_Source text_.
§ §

The Aruba ESP Campus Segmentation Design section describes the technologies and design principals used in the implementation of an Aruba ESP traffic segmentation design.

Table of contents

Network Segmentation

Traditional VLAN and access control list (ACL) security features remain important components of the security framework. Aruba ESP greatly fortifies standard security practices by:

  • Enabling automated application and enforcement of security policy throughout the overlay network,
  • Incorporating roles, or personas that clearly identify and group access attempts for each user or device for consistent policy application.
  • Successfully segmenting campus traffic originating from both wired and wireless endpoints.

Two policy frameworks are provided within the ESP architecture to allow organizations to choose the approach that best meets current requirements.

Aruba Dynamic Segmentation provides mechanisms to assign user traffic to secure network segments dynamically using policies defined by business requirements. This solution uses Generic Route Encapsulation (GRE) to tunnel traffic from APs and switches to a gateway cluster, for consistent, high-throughput policy enforcement on north/south traffic.

Aruba Central NetConductor also provides mechanisms for securely and dynamically segmenting user traffic. This solution uses a distributed overlay architecture built on VXLAN-GBP to segment user traffic in the network using an efficient and fault-tolerant fabric topology and GBP enforcement at any point in the network.

Policy intro

Logical network segmentation is a fundamental tool of secure IP network design. Virtual LANs (VLANs) are used to separate IP broadcast domains. Virtual routing and forwarding (VRF) instances enable a single network device to provide routing services within multiple, distinct routing domains. VLANs and VRFs both use access control lists (ACLs) and route-maps to filter communication between subnets.

Virtual LAN

A VLAN segments traffic at layer 2 and restricts MAC reachability. From a policy standpoint, VLANs are used for macro-segmentation. Devices are grouped into a VLAN by IP subnet, and an IP ACL is applied to the VLAN interface. This serves as the main policy enforcement mechanism to determine if endpoints in a VLAN or subnets are permitted to communicate with endpoints in other VLANs or subnets.

In NetConductor, VLANs also are configured to create layer 2 segments.

Virtual Routing and Forwarding

A VRF instance enables a single network device to manage multiple routing domains and maintain entirely separate route tables. Member interfaces forward traffic based on the VRF-specific route table. A VRF can contain overlapping IP addresses with another VRF, because the individual route tables are discrete.

Because VRF separates IP routing domains, the network can be segmented to enforce policy effectively. For example, a retail organization can place all PCI traffic in a VRF separate from other enterprise networks to guarantee that regulated traffic cannot intermingle with enterprise traffic. VRF segmentation should be kept to a minimum when designing campus networks in order to preserve resources on the network infrastructure.

§ §

_Task to carry out_.
Using the text on Aruba ESP campus segmentation, answer these short questions.
(a) What does Aruba Dynamic Segmentation use to tunnel traffic from APs and switches to a gateway cluster?
(b) At which layer does a VLAN segment traffic?
(c) Why can a VRF contain IP addresses that overlap with those of another VRF?

_Stored data_.
§ §

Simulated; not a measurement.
{"molecule": "Ga(SiH3)3", "what": "The cross section and rate for the ionisation of tris(silyl)gallium by electrons, with its polarisability, in the gas", "formula": "H9GaSi3", "ligands": {"SiH3": "silyl"}, "about": "Each species is calculated as one molecule in vacuum, in its lowest form found. Molecules are chosen to fill series, and some have never been made.", "series": ["The ions of M(SiH3)3, in the gas", "The ions of GaX3, in the gas", "The ions of GaMe₃₋ₙ(SiH3)ₙ, in the gas", "The ions of Ga(SiH3)ₙ, in the gas"], "method": {"structure": "The lowest form found of the neutral, a singlet, from starts that the learned potential OrbMol-v2 proposed. It was relaxed in ωB97X-D3(BJ), in PySCF.", "cross_section": "The binary-encounter-Bethe (BEB) model of Kim and Rudd (Phys. Rev. A 50, 3954), a formula with no fitted constant, on the binding and kinetic energies of Hartree–Fock orbitals from PySCF 2.15.1. Those are in def2-TZVP. The highest level is moved to ωB97M-V's vertical ionisation energy, and the others keep Hartree–Fock's, which are often too deep. The rates depend strongly on those levels, so they're rougher than the peak. It's the total over all the ions that a collision gives, but leaves out excitation followed by autoionisation. Atoms beyond Ne have that basis uncontracted, and SBKJC core potentials, after Huo and Kim (Chem. Phys. Lett. 319, 576). Ionisation from those cores is left out.", "dipole_and_polarisability": "ωB97M-V without its VV10 term, in PySCF, with all electrons in x2c-TZVPPall and diffuse functions. The polarisability is the electronic part alone, from the dipole in small static fields."}, "checks_against_measurements": ["On 21 measured peak cross sections of main-group molecules (organics, etchants and a few radicals), BEB is off by a mean of 1.41 Å² (15.7%), which passes the limit of 20% that was set beforehand, as do its trends. It had no case like this one, so this counts as unchecked.", "The rates, and the cross sections away from the peak, aren't checked.", "On 16 measured polarisabilities (of hydrides, halides, three metallocenes and OsO4), ωB97M-V is off by a mean of 0.31 Å³ (3.6%), which passes the limit of 6% that was set beforehand, as do its trends. It had no case like this one, so this counts as unchecked."], "vertical_ionisation_energy_eV": {"ωB97M-V": 9.05, "PBE0-D3(BJ)": 8.89, "r²SCAN-D4": 8.82, "B2GP-PLYP-D3(BJ)": 8.99, "CCSD(T)": 9.13}, "Hartree–Fock_orbitals_[binding_eV,kinetic_eV,electrons]": [[9.5, 18.2, 4, "moved to the ionisation energy"], [13.1, 14.3, 12], [14.4, 16.0, 2], [19.3, 9.6, 4], [20.1, 9.2, 2], [32.0, 351.4, 10], [123.3, 166.8, 6], [179.3, 88.7, 2]], "BEB_cross_section_Å²": {"10 eV": 0.437, "12 eV": 1.36, "15 eV": 3.65, "20 eV": 7.92, "30 eV": 13.4, "50 eV": 16.6, "70 eV": 16.7, "100 eV": 15.4, "200 eV": 11.5, "500 eV": 6.56, "1000 eV": 3.97}, "its_peak": {"eV": 59, "Å²": 16.8}, "BEB_rate_coefficient_for_Maxwellian_electrons_m³_per_s": {"kT = 2 eV": {"value": 7.2e-16, "with_the_methods'_highest_and_lowest_ionisation_energies": [6.9e-16, 8.2e-16]}, "kT = 3 eV": {"value": 5.1e-15, "with_the_methods'_highest_and_lowest_ionisation_energies": [4.9e-15, 5.5e-15]}, "kT = 5 eV": {"value": 3e-14, "with_the_methods'_highest_and_lowest_ionisation_energies": [2.9e-14, 3.1e-14]}, "kT = 10 eV": {"value": 1.4e-13, "with_the_methods'_highest_and_lowest_ionisation_energies": [1.4e-13, 1.4e-13]}}, "in_ωB97M-V": {"dipole_moment_D": 0.09, "mean_polarisability_Å³": 19.6}, "atoms_in_ωB97X-D3(BJ)_Å": "Ga 0.000 0.000 0.000; Si -1.628 0.398 1.715; H -1.043 0.819 3.018; H -2.582 1.456 1.276; H -2.417 -0.846 1.950; Si -0.750 -0.684 -2.174; H -2.169 -0.322 -2.446; H 0.089 -0.111 -3.263; H -0.640 -2.170 -2.258; Si 2.349 0.269 0.398; H 2.734 -0.040 1.803; H 3.181 -0.572 -0.507; H 2.702 1.696 0.137", "run_times": ["ωB97X-D3(BJ) relaxations of a neutral species, with its vibrations, and its single points in four functionals and with spin–orbit coupling, and its ions at that structure, its Hartree–Fock orbitals and its dipole in small fields, in PySCF (13 atoms): 671 s on 4 vCPUs (AMD EPYC)."]}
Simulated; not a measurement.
{"series": "Adsorption of the methylaluminium chlorides on bare wurtzite ZnO(10-10)", "what_changes": "the number of Cl", "about": "These values are gathered from the members' own records, and the series may have further members that aren't given here. A pair of members is compared in the methods that have both. The methods disagree on it if two put it in opposite orders, each by more than any stated margin, and it's otherwise too close to tell if one is within that margin. Signs are counted likewise. A percentage is null where the mean size is within the margin. Agreement between methods doesn't show that they're right.", "quantities": [{"quantity": "adsorption energy, in eV", "methods_and_checks": ["Plane-wave PAW DFT, with one adsorbate in a periodic slab's cell. A learned potential proposed the poses, r²SCAN+rVV10 relaxed the best, and the other functionals took its lowest structure, which they relaxed again on metals and left as it was elsewhere, so another form may be lower in them. Each value is for the lowest structure found in which the adsorbate stays whole, counted from the clean slab and the free adsorbate, and is negative for binding. A member that reacted in every start has no such value, and is missing. Reactions weren't searched for and no barrier was calculated, so a member with no remark on a lower product may be only metastable too. Members can also differ in their cell, as each one's coverage shows, and unlike surfaces in their slab's thickness and in how fully they're ended."], "members": [{"member": "AlMe3", "note": "0.7 per nm²; Al bonded to the surface's O at 1.81 Å; counted from the monomer, though its vapour can be largely dimers; the search also met a lower product of a reaction, at -2.85 eV in r²SCAN+rVV10; its class is unchecked against measurements", "r²SCAN+rVV10": -2.49, "rev-vdW-DF2": -2.15, "RPBE-D3": -2.31, "HSE06-D3": -2.57, "ωB97M-V": -2.5}, {"member": "AlMe2Cl", "note": "0.7 per nm²; Al bonded to the surface's O at 1.81 Å; counted from the monomer, though its vapour can be largely dimers; the search also met a lower product of a reaction, at -3.26 eV in r²SCAN+rVV10; its class is unchecked against measurements", "r²SCAN+rVV10": -2.87, "rev-vdW-DF2": -2.48, "RPBE-D3": -2.67, "HSE06-D3": -2.99, "ωB97M-V": -2.92}, {"member": "AlCl3", "note": "0.7 per nm²; Al bonded to the surface's O at 1.87 Å; counted from the monomer, though its vapour can be largely dimers; its class is unchecked against measurements", "r²SCAN+rVV10": -3.75, "rev-vdW-DF2": -3.31, "RPBE-D3": -3.39, "HSE06-D3": -3.89, "ωB97M-V": -3.87}], "agreement": {"margin": 0.05, "all methods": {"on_each_member's_sign": {"agree": 3, "disagree": 0}, "on_each_pair's_order": {"agree": 3, "disagree": 0}}, "rev-vdW-DF2 against r²SCAN+rVV10": {"on_each_member's_sign": {"agree": 3, "disagree": 0}, "on_each_pair's_order": {"agree": 3, "disagree": 0}, "mean_difference": 0.39, "mean_absolute_difference_as_percent_of_the_mean_size": 12.8, "mean_absolute_difference_in_changes_between_members_as_percent_of_their_mean_size": 7.9}, "RPBE-D3 against r²SCAN+rVV10": {"on_each_member's_sign": {"agree": 3, "disagree": 0}, "on_each_pair's_order": {"agree": 3, "disagree": 0}, "mean_difference": 0.247, "mean_absolute_difference_as_percent_of_the_mean_size": 8.1, "mean_absolute_difference_in_changes_between_members_as_percent_of_their_mean_size": 14.3}, "HSE06-D3 against r²SCAN+rVV10": {"on_each_member's_sign": {"agree": 3, "disagree": 0}, "on_each_pair's_order": {"agree": 3, "disagree": 0}, "mean_difference": -0.113, "mean_absolute_difference_as_percent_of_the_mean_size": 3.7, "mean_absolute_difference_in_changes_between_members_as_percent_of_their_mean_size": 4.8}, "ωB97M-V against r²SCAN+rVV10": {"on_each_member's_sign": {"agree": 3, "disagree": 0}, "on_each_pair's_order": {"agree": 3, "disagree": 0}, "mean_difference": -0.06, "mean_absolute_difference_as_percent_of_the_mean_size": 2.0, "mean_absolute_difference_in_changes_between_members_as_percent_of_their_mean_size": 8.7}}}]}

§ §

_Task answer_.
(a) Generic Route Encapsulation (GRE).
(b) Layer 2.
(c) Because the individual route tables are discrete.